The assumption underlying the linear model approach is not that the residual is mean-zero. That statement is tautological. The assumption is that the data, itself, obeys a linear distribution,
$$
y = a x + b + \epsilon,
$$
where $\epsilon$ is a mean-zero residual term and $b$ is a constant. The assumption is in the linear functional form of $y$, not in the fact that $\epsilon$ is mean-zero. The reason I call that latter statement "tautological", is because you can always redefine the component of the equation that's independent of $x$ as follows:
$$
b + \epsilon = c + \delta,
$$
where $c$ is a constant, and $\delta$ is a residual with non-zero mean, but rather, a mean value equal to $b - c$.
Any random variable $\delta$ can be re-written as $(\delta - E[\delta]) + E[\delta]$. We know that $\delta -E[\delta]$ is a RV with zero mean by definition, and $E[\delta]$ is just a constant. In choosing the $x$-independent part to read as "$b + \epsilon$", where $\epsilon$ is mean-zero RV and $b$ is a constant, that's just another way of saying "the portion of $y$ that's independent of $x$ is a random variable, $\delta$, and we'll refer to $\delta - E[\delta]$ as "$\epsilon$", and $E[\delta]$ as "$b$".

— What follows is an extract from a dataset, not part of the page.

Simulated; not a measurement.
{"formula": "RbLiOs2O8", "space_group": "C2/m", "property": "electric field gradients and quadrupole couplings", "method": {"name": "r²SCAN", "program": "dft", "known_error": "In our tests on 74 crystals, none a known magnet or with a U, 83 quadrupole couplings lay typically 10% from the measured ones, but small ones can be far off, and in four salts with nearly degenerate d orbitals Fe's Mössbauer splittings were mostly 1.6 to 3 times too large."}, "notes": ["The gradients are for atoms at rest. Vzz is the tensor's principal value of largest size. A coupling is the size of eQVzz/h, for the isotope's tabulated quadrupole moment Q (Stone, IAEA, INDC(NDS)-0833, 2021). A site's number counts its element's sites in the structure's order. The gradients are calculated with harder PAW data than usual, which can change the gradients at elements other than Os by about a tenth.", "Spin–orbit coupling is left out, which can move the gradients at and beside Os. In our tests it moved some heavy elements' by next to nothing, and Bi's in Bi₂Se₃ by over half.", "The gradients are those of the magnetic state, whose order, uneven filling of the orbitals or slight distortion can give a site a gradient or an asymmetry that the structure's symmetry forbids. Where it makes a site's atoms differ, the largest is given. An NQR line leaves out the hyperfine field of that order, which would split it.", "The remaining notes are on the crystal's structure and ground state.", "r²SCAN can choose the wrong magnetic order, or give one to a crystal that really has none."], "caution": "Some of these results are doubtful; see the notes after them.", "structure": {"cell": {"a": 8.362, "b": 5.954, "c": 8.169, "beta": 95.99}, "sites": [["Rb", "2a", 0, 0, 0], ["Li", "2c", 0, 0, 0.5], ["Os", "4i", 0.3856, 0, 0.7033], ["O", "4i", 0.2455, 0, 0.5319], ["O", "4i", 0.3264, 0, 0.9015], ["O", "8j", 0.0084, 0.2489, 0.309]], "relaxed_in": "r²SCAN", "starting_structure": "a calculated one from the Alexandria database"}, "values": {"sites": {"Rb": {"Vzz_1e21_V_per_m2": -5.91, "asymmetry": 0.22, "isotope": "87Rb", "quadrupole_coupling_size_MHz": 19.1, "highest_NQR_line_MHz": 9.62}, "Li": {"Vzz_1e21_V_per_m2": -0.07, "asymmetry": 0.11, "isotope": "7Li", "quadrupole_coupling_size_MHz": 0.068, "highest_NQR_line_MHz": 0.034}, "O1": {"Vzz_1e21_V_per_m2": -6.54, "asymmetry": 0.88, "isotope": "17O", "quadrupole_coupling_size_MHz": 4.05, "highest_NQR_line_MHz": 1.09}, "O2": {"Vzz_1e21_V_per_m2": -6.63, "asymmetry": 0.96, "isotope": "17O", "quadrupole_coupling_size_MHz": 4.1, "highest_NQR_line_MHz": 1.09}, "O3": {"Vzz_1e21_V_per_m2": 7.32, "asymmetry": 0.76, "isotope": "17O", "quadrupole_coupling_size_MHz": 4.53, "highest_NQR_line_MHz": 1.25}}}, "ground_state": {"method": "r²SCAN", "program": "dft", "energy_above_hull_meV_per_atom": 35, "magnetic_order": "antiferromagnetic"}, "notes_on_the_results": {"notes": ["By Löwdin's projections, Os's d orbitals hold 5.54 electrons, and dxy + dx²−y² − (dxz + dyz)/2 − dz² is −0.36, with z along the axis of Vzz. These counts move charge from anions to cations, so they compare only between sites with like neighbours, and to about 0.03 electron. A positive imbalance makes Vzz more positive, but uneven p orbitals, which aren't counted, often outweigh it.", "Where the asymmetry is near 1, Vzz's sign and axis say little.", "The remaining notes are on the crystal's structure and ground state.", "In r²SCAN, a gap as narrow as this crystal's is often half the real one, or less."]}, "run_times": {"this_property": ["r²SCAN single point with electric field gradients (24 atoms, 120 k-points, spin-polarised, 800 eV cutoff): 1.7 min on 16 vCPUs (Intel Xeon).", "r²SCAN single point (24 atoms, 120 k-points, spin-polarised): 49 s on 16 vCPUs (Intel Xeon).", "Together these used 40 vCPU-minutes."]}}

It's true that a least-squares optimization is guaranteed to have zero-mean residual on the training set on which you did the optimization. However, that is independent of the assumption. When you say that your assumption is $y = a x + b + \epsilon$, that's not an assumption about your model, but rather, an assumption about the data itself. You're only training a linear model to learn what those parameters are.